I have even felt like I am looking up from the floor from time to time. However, through the struggle, I am reminded that it is all apart of the bigger picture of being a learner. This is what we ask our students to do in our classrooms on a regular basis. Read it and make meaning. We ask them to do it for seven hours straight. Still apart of the struggle.

I want to talk about the following TED talk for just a moment.
Patricia Kuhl: The Iinguistic genius of babies 

In this TED talk, she speaks specifically to the what happens to the American babies when exposed to different languages in the first 12 months of life. She challenges what really happens in the brain during the first months of life. I bring this TED talk up due the real connections in this chapter. When the brain begins to pick up new language, the brain activates. In Patricia Kuhl's study, she intertwined two languages and focused on babies from 0-6 months. She and her team wanted to know the impact of different languages on the brain in their earliest development.

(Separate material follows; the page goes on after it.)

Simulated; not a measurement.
{"formula": "BaTb2S4", "space_group": "Pnma", "property": "point defect", "of": {"defect": "Tb vacancy", "site": ["Tb", "4c", 0.0697, 0.25, 0.392]}, "method": {"name": "r²SCAN+rVV10 supercell at one k-point, searched from several starting structures in PBEsol, corrected for its size, and set against HSE06's band edges", "program": "VASP 6.6.1, with our DFT code for the band edges and the permittivity, and pydefect 0.10.1 for the correction", "known_error": "This sort of defect wasn't checked systematically, but donors' levels deeper than 0.1 eV were 0.4 eV from measured ones on average, and anion vacancies' 0.6 eV, and localised holes were up to 0.8 eV too deep; formation energies were 0.5 eV off for Schottky and Frenkel pairs, nearly all in halides, and a like calculation of neutral oxygen vacancies was 0.8 eV off."}, "notes": ["Charges from +3 to −3 were calculated, in a supercell of 84 atoms whose images lie 12.1 Å apart. There, at one mean-value k-point, away from Γ, VASP relaxed 57 defect structures with PBEsol, and then, with r²SCAN+rVV10, the best at each charge that the defect held. A relaxation stops, often at its first step in the second functional, once it is predicted to gain under 4 meV more in the first or 8 meV in the second, and that gain is counted. One that runs out of steps may have up to 50 meV left. The size correction (after Kumagai and Oba) uses a static permittivity of 13.7 to 15.5 by axis. Of two sites it is on the one that is lowest at a charge of −3, by 0.41 eV in PBEsol. Its other charges were started only there, and on another site its levels may differ.", "The remaining notes are on the crystal's structure and ground state.", "Tb is calculated as trivalent, with its 4f electrons held in the core, so their moment and levels are left out. Its PAW file is pslibrary's, regenerated with an added f projector that was set by agreement with VASP.", "The gap in r²SCAN+rVV10 is usually too narrow, but the 4f levels that are left out, above all Pr's and Tb's, can really lie inside a wide gap, and make the real one narrower still."], "caution": "Some of these results are doubtful; see the notes after them.", "structure": {"cell": {"a": 12.22, "b": 4.044, "c": 14.525}, "sites": [["Ba", "4c", 0.2432, 0.25, 0.1614], ["Tb", "4c", 0.0697, 0.25, 0.392], ["Tb", "4c", 0.0781, 0.25, 0.8979], ["S", "4c", 0.0808, 0.25, 0.5781], ["S", "4c", 0.2916, 0.25, 0.8345], ["S", "4c", 0.3737, 0.25, 0.5229], ["S", "4c", 0.4791, 0.25, 0.2827]], "relaxed_in": "r²SCAN+rVV10", "starting_structure": "a calculated one from the Materials Project"}, "values": {"host_band_gap_eV": 2.58, "stable_charges": [3, 1, -1, -2, -3], "further_charges_may_be_stable": true, "transition_levels": [{"charges": "+3/+1", "above_valence_band_eV": 0.2, "below_conduction_band_eV": 2.38}, {"charges": "+1/-1", "above_valence_band_eV": 0.87, "below_conduction_band_eV": 1.71}, {"charges": "-1/-2", "above_valence_band_eV": 1.18, "below_conduction_band_eV": 1.4}, {"charges": "-2/-3", "above_valence_band_eV": 1.33, "below_conduction_band_eV": 1.24, "kind": "hole localised at the defect"}], "formation_energy_with_fermi_level_at_valence_band_top_eV": {"+3": 1.85, "+2": 2.13, "+1": 2.24, "0": 3.46, "-1": 3.98, "-2": 5.16, "-3": 6.5}, "formation_energy_with_fermi_level_in_mid_gap_eV": 2.58, "growth_for_these_energies": {"favours_the_defect": "most", "chemical_potentials_from_elements_at_0_K_eV": {"Tb": -6.12}, "in_equilibrium_with": ["solid BaS₃ from the Materials Project", "solid TbS₂ from the Materials Project"]}, "opposite_growth": {"chemical_potentials_from_elements_at_0_K_eV": {"Tb": -1.42}, "in_equilibrium_with": ["solid BaS from the Materials Project", "solid TbS from the Materials Project"], "adds_to_formation_energy_eV": 4.7}, "unpaired_electrons_outside_4f_shells": {"+3": 0, "+1": 0, "-1": 0, "-2": 1, "-3": 0}, "capture_of_a_carrier": {"charge_before": -2, "captures": "electron", "zero_phonon_line_eV": 1.24, "relaxation_energy_eV": 0.51, "mean_phonon_energy_meV": 23, "huang_rhys_factor": 21.8, "classical_barrier_to_nonradiative_capture_eV": 0.27, "emission_peak_if_radiative_eV": 0.74, "emission_width_at_300_K_eV": 0.39}}, "ground_state": {"method": "r²SCAN+rVV10", "program": "our DFT code", "energy_above_hull_meV_per_atom": 0, "magnetic_order_without_4f_moments": "none"}, "notes_on_the_results": {"notes": ["Aligned by the mean electrostatic potential, HSE06's valence-band top lies 0.36 eV below r²SCAN+rVV10's, and its conduction-band bottom 0.18 eV above r²SCAN+rVV10's, whose gap is 2.04 eV with the supercell's settings. The 4f electrons of Tb are held in the core, so any band edge, level or trapping that they would bring is left out. Unless it is said below, a deep level stays put while those edges move, so its depth changes by that edge's shift.", "The level (+3/+1) takes more than one electron at once, but there the charge +2 lies 0.09 eV higher, so near that a negative U isn't shown. The level (+1/−1) takes more than one electron at once (negative U), and there the charge 0 lies 0.35 eV higher. At the level (−2/−3) the hole is localised on a single S (one with 2 Ba and 2 Tb neighbours). Its energy is taken from the orbital that it empties, in the distorted cell with that orbital filled, since r²SCAN would spread it out, and moves with the valence-band top from r²SCAN to HSE06.", "At a charge of −3, its 6 nearest S (at first 2.71 to 2.77 Å away) move about 0.15 Å outwards. At a charge of −1, one S atom nearby moves 1.0 Å towards the site, and then has 1 S at 2.11 Å, while one other S atom moves 0.6 Å towards the site. At a charge of +1, one S atom nearby moves 2.4 Å, into the empty site, and then has 2 S at 2.10 to 2.14 Å. At a charge of +3, one S atom nearby moves 3.2 Å, into the empty site, and then has 3 S at 2.09 to 2.13 Å. At a charge of −2 the defect has the localised hole. 66% of its orbital is on one S. The S's 2 bonds to Tb, of 2.67 Å, lengthen by 0.11 Å, and its 2 bonds to Ba, of 3.12 Å, lengthen by 0.08 Å.", "At a charge of −2 the defect can capture an electron from the conduction-band bottom, which frees 1.24 eV. The atoms then move, by 3.7 amu^½ Å in mass-weighted distance, and give 0.51 eV to phonons, so the emission peaks at 0.74 eV. Of that relaxation, 0.13 eV is the correction for the cell's size, mostly for the ions' polarisation beyond it. The motion and its forces are only those within the cell. By the forces that set off that motion, the phonons' mean energy is 23 meV, and so the Huang–Rhys factor is 22. That makes the band 0.26 eV wide at half its height in the cold, and 0.39 eV at 300 K. The two states' parabolas cross 0.27 eV up, which is the classical barrier to capture without light. Any error in HSE06's gap passes into these energies. Stiff modes rule the phonons' mean energy, so the Huang–Rhys factor is a lower bound. In our tests in GaN, this method's emission peaks were 0.15 to 0.9 eV too low.", "At a charge of −1 or above, the vacancy's holes can bond the anions around it in many ways. So further starting structures brought those anions together, or moved one towards the empty site. The most promising new structures, if any, were also relaxed in r²SCAN+rVV10, and count where it finds them clearly lower. A still lower one isn't ruled out. That near the valence-band top, and at so high a charge, (+3/+1) may not lie in the gap at all, given the error of the correction for the cell's size.", "With the Fermi level less than 0.41 eV below the conduction-band bottom its energy is below zero, so it would form until it had pushed the Fermi level back.", "The level (+3/+1) lies inside r²SCAN's own valence band, and would leave the gap if it moved with that edge to HSE06's. The charge −2 is stable by only 0.08 eV, which is within this method's error, so it may not be stable at all. At a charge of +3 it has in effect become S on Tb's site beside a vacancy of S. No barrier to that change was calculated, so a plain vacancy may persist, with other levels. Only the nearest neighbours are listed, so longer bonds may be left out. HSE06 often makes so wide a gap too narrow, by a few tenths of an eV or, in the widest, by over 2 eV, so levels may lie further from one edge or both than is given, and one just inside the true gap may be missed. The edges' error also passes into the formation energies of charged states, and of those with a shallow or localised carrier."]}, "run_times": {"this_property": ["Our DFT code, r²SCAN single point (28 atoms, 12 k-points): 29 s on 4 vCPUs (Intel Xeon).", "Our DFT code, r²SCAN single point (28 atoms, 81 k-points): 12 s on 16 vCPUs (Intel Xeon).", "Our DFT code, r²SCAN single point with band energies (28 atoms, 12 k-points, bands at 45 k-points): 22 s on 16 vCPUs (Intel Xeon).", "Our DFT code, r²SCAN single point with band energies, 2 runs (28 atoms, bands at 4 k-points): 35 s (24 k-points) and 40 s (12 k-points) on 4 vCPUs (Intel Xeon).", "Our DFT code, HSE06 single point (28 atoms, 12 k-points): 2.6 min on 32 vCPUs (Intel Xeon).", "Our DFT code, r²SCAN DFPT Γ-point phonons, permittivity and Born charges with their ground state (28 atoms, 24 k-points, 160-point k-mesh for the field's response in a reduced basis): 34 min on 16 vCPUs (Intel Xeon).", "pydefect, finite-size charge corrections, 68 runs: 2 to 7 s each on 4 vCPUs, summing to 2.8 min.", "Its runs, timed or not, include those on the perfect crystal, and any on an element, but not those behind its hull of competing phases."]}}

errors aren't in that spread."}, {"model": "with no outer waters", "equation": "[MoO₃(OH)]⁻ + C₂H₂O₄ ⇌ [MoO₂(C₂O₄)(OH)(H₂O)]⁻", "known_error": "We found too few measured constants of this sort to check it. As a rough guide, this is the check of our binding constants. Against 287 binding constants that were measured, or follow from measured constants, ωB97M-V's values with no outer waters were 8.1 powers of ten off on average (232% of their mean size), with a mean error of +8.0.", "log₁₀ K of exchange": {"ωB97M-V": 7.4, "PBE0-D3(BJ)": 5.8, "r²SCAN-D4": 7.7, "LC-ωPBE-D3(BJ)": 7.3, "CCSD(T)": 7.2}, "agreement": "The 5 methods agree in sign, and span 1.9, or 26% of ωB97M-V's value. They share the structures and the model of the water, whose errors aren't in that spread.", "in_another_continuum": {"ωB97M-V in C-PCM": 9.7}}], "free_energy's_parts_kJ_per_mol": {"ωB97M-V energy in a vacuum": -136.2, "ωB97M-V SMD solvation": 51.1, "B3LYP-D4 nuclear motion, with spin and symmetry": 42.9, "total with no outer waters": -42.2, "ωB97M-V change to the model with outer waters": 6.4, "total with 12 outer waters": -35.8}, "species": [{"species": "[MoO₃(OH)]⁻", "spin": "singlet", "coordination_number": 4, "shape": "tetrahedral", "bonds_to_the_centre": [{"donor": "O", "B3LYP-D4_lengths_Å": [1.736, 1.738, 1.738], "ωB97M-V_bond_orders": [1.5, 1.48, 1.48]}, {"donor": "OH", "B3LYP-D4_lengths_Å": [1.916], "ωB97M-V_bond_orders": [0.71]}], "ωB97M-V_charges_e": {"Mo": 1.88, "O, on average": -0.81, "OH": -0.45}, "most_positive_proton": {"on": "O", "ωB97M-V_charge_e": 0.415, "B3LYP-D4_bond_length_Å": 0.972}, "ωB97M-V_levels_eV": {"highest filled": -10.364, "lowest empty": 0.836}, "ωB97M-V_dipole_D": 4.85, "ωB97M-V_SMD_solvation_energy_kJ_per_mol": -283.3, "CCSD_T1_diagnostic": 0.0261, "B3LYP-D4_zero_point_energy_kJ_per_mol": 55.8, "symmetry_number": 3, "searched": {"relaxations by the learned potential": 528, "constitutions ranked by DFT": 25, "forms that DFT began to relax": 13}, "its_clusters_with_outer_waters": [{"hydrogen_bonds_given_to_the_outer_waters": 1, "hydrogen_bonds_taken_from_them": 7, "ωB97M-V_charge_on_them_e": -0.24, "B3LYP-D4_bonds_to_the_centre_Å": {"O": [1.742, 1.743, 1.754], "OH": [1.863]}, "ωB97M-V_chemical_potential_less_that_with_no_outer_waters_kJ_per_mol": 3.2}, {"hydrogen_bonds_given_to_the_outer_waters": 1, "hydrogen_bonds_taken_from_them": 6, "ωB97M-V_charge_on_them_e": -0.2, "B3LYP-D4_bonds_to_the_centre_Å": {"O": [1.74, 1.747, 1.747], "OH": [1.873]}, "ωB97M-V_chemical_potential_less_that_with_no_outer_waters_kJ_per_mol": 5.3}, {"hydrogen_bonds_given_to_the_outer_waters": 1, "hydrogen_bonds_taken_from_them": 6, "ωB97M-V_charge_on_them_e": -0.19, "B3LYP-D4_bonds_to_the_centre_Å": {"O": [1.739, 1.747, 1.748], "OH": [1.872]}, "ωB97M-V_chemical_potential_less_that_with_no_outer_waters_kJ_per_mol": 5.3}]}, {"species": "C₂H₂O₄", "spin": "singlet", "the_ligands'_movable_protons_are_on": {"carboxyl O": 2}, "most_positive_proton": {"on": "O", "ωB97M-V_charge_e": 0.444, "B3LYP-D4_bond_length_Å": 0.978}, "ωB97M-V_most_negative_donor's_charge_e": -0.55, "ωB97M-V_levels_eV": {"highest filled": -10.83, "lowest empty": 0.26}, "ωB97M-V_dipole_D": 4.28, "ωB97M-V_SMD_solvation_energy_kJ_per_mol": -45.9, "CCSD_T1_diagnostic": 0.0162, "B3LYP-D4_zero_point_energy_kJ_per_mol": 126.8, "symmetry_number": 1, "searched": {"relaxations by the learned potential": 176, "constitutions ranked by DFT": 1, "forms that DFT began to relax": 4}, "its_clusters_with_outer_waters": [{"hydrogen_bonds_given_to_the_outer_waters": 2, "hydrogen_bonds_taken_from_them": 3, "ωB97M-V_charge_on_them_e": 0.19, "ωB97M-V_chemical_potential_less_that_with_no_outer_waters_kJ_per_mol": -1.9}, {"hydrogen_bonds_given_to_the_outer_waters": 2, "hydrogen_bonds_taken_from_them": 2, "ωB97M-V_charge_on_them_e": 0.16, "ωB97M-V_chemical_potential_less_that_with_no_outer_waters_kJ_per_mol": -6.9}, {"hydrogen_bonds_given_to_the_outer_waters": 2, "hydrogen_bonds_taken_from_them": 4, "ωB97M-V_charge_on_them_e": 0.23, "ωB97M-V_chemical_potential_less_that_with_no_outer_waters_kJ_per_mol": -8.8}]}, {"species": "[MoO₂(C₂O₄)(OH)(H₂O)]⁻", "spin": "singlet", "coordination_number": 6, "shape": "distorted octahedral", "opposite_each_other": ["H₂O and O", "O and carboxyl O of C₂O₄", "OH and carboxyl O of C₂O₄"], "bonds_to_the_centre": [{"donor": "carboxyl O of C₂O₄", "B3LYP-D4_lengths_Å": [2.073, 2.166], "ωB97M-V_bond_orders": [0.45, 0.33]}, {"donor": "O", "B3LYP-D4_lengths_Å": [1.701, 1.708], "ωB97M-V_bond_orders": [1.75, 1.72]}, {"donor": "OH", "B3LYP-D4_lengths_Å": [1.904], "ωB97M-V_bond_orders": [0.79]}, {"donor": "H₂O", "B3LYP-D4_lengths_Å": [2.444], "ωB97M-V_bond_orders": [0.15]}], "ωB97M-V_charges_e": {"Mo": 1.88, "C₂O₄": -1.38, "O, on average": -0.61, "H₂O": 0.1, "OH": -0.39}, "most_positive_proton": {"on": "O", "ωB97M-V_charge_e": 0.429, "B3LYP-D4_bond_length_Å": 0.971}, "ωB97M-V_levels_eV": {"highest filled": -10.136, "lowest empty": -0.044}, "ωB97M-V_dipole_D": 10.39, "ωB97M-V_SMD_solvation_energy_kJ_per_mol": -278.2, "CCSD_T1_diagnostic": 0.0227, "B3LYP-D4_zero_point_energy_kJ_per_mol": 184.2, "symmetry_number": 0.5, "searched": {"relaxations by the learned potential": 1320, "constitutions ranked by DFT": 126, "forms that DFT began to relax": 22}, "other_forms": [{"form": "[MoO₂(C₂O₄)(OH)]⁻", "spin": "singlet", "shape": "trigonal bipyramidal", "donors": {"carboxyl O of C₂O₄": 2, "O": 2, "OH": 1}, "free_energy_above_it_with_no_outer_waters_kJ_per_mol": {"ωB97M-V": 1.9, "PBE0-D3(BJ)": -4.5, "r²SCAN-D4": 2.5, "LC-ωPBE-D3(BJ)": -1.7}}], "B3LYP-D4_harmonic_wavenumbers_cm⁻¹": "60 74 99 112 158 165 183 189 238 244 260 265 297 304 346 373 421 488 541 556 591 617 743 781 853 904 918 976 1281 1391 1579 1708 1735 3754 3756 3833", "B3LYP-D4_atoms_Å": "Mo 0.000 0.000 0.000; O 0.555 1.196 -1.600; C 1.598 0.933 -2.327; O 1.958 1.575 -3.301; C 2.374 -0.320 -1.827; O 1.830 -0.850 -0.788; O 3.382 -0.712 -2.403; O -0.927 1.233 0.733; O -1.098 -0.951 -0.885; O 1.819 1.339 0.931; O 0.379 -1.104 1.504; H 1.578 1.751 1.776; H 2.628 0.835 1.114; H 0.768 -1.979 1.334", "its_clusters_with_outer_waters": [{"hydrogen_bonds_given_to_the_outer_waters": 3, "hydrogen_bonds_taken_from_them": 7, "ωB97M-V_charge_on_them_e": -0.09, "B3LYP-D4_bonds_to_the_centre_Å": {"carboxyl O of C₂O₄": [2.065, 2.151], "O": [1.704, 1.728], "OH": [1.892], "H₂O": [2.363]}, "ωB97M-V_chemical_potential_less_that_with_no_outer_waters_kJ_per_mol": 5.1}], "the_first_cluster's_B3LYP-D4_atoms_Å":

Tying this is to Proust and the Squid, it was proven that as early as an infant can sit on a caregiver's lap, a child can associate reading to being loved. Because both events occur, before a baby's first birthday, it is important to also note that by talking to our children, neuronal pathways are taking shape while we don't realize it. The language development is obviously a lifelong experience. Specifically, it is found the first five years of life are the most important. In ages 2-5 years of age, kids will learn between two to four words a day. Sweet neurons on fire!

Look at them go!

In chapter four, Wolf identifies five forms of development: phonological, semantic, syntactic, morphological and pragmatic. During phonological development, children are dissecting the sounds. C=/k/, A=/a/, T=/t/. They are also listening, distinguishing, piecing, and learning to maneuver the words- all at the same time. Semantic development focuses on increasing their vocabulary; they understand the meaning of the words and moves their vocabulary forward. Syntactic development is specific to the grammatical relationship of words, influencing the word order in sentences and its impact of the overall meaning. Morphological development is the child's acquisition of the smallest units of meaning. It is the "s" making words plural or the "ed" making words past tense. Lastly, pragmatic development enhances the social and cultural rules of words. It provides students the understanding on how words can be used in countless number of situations.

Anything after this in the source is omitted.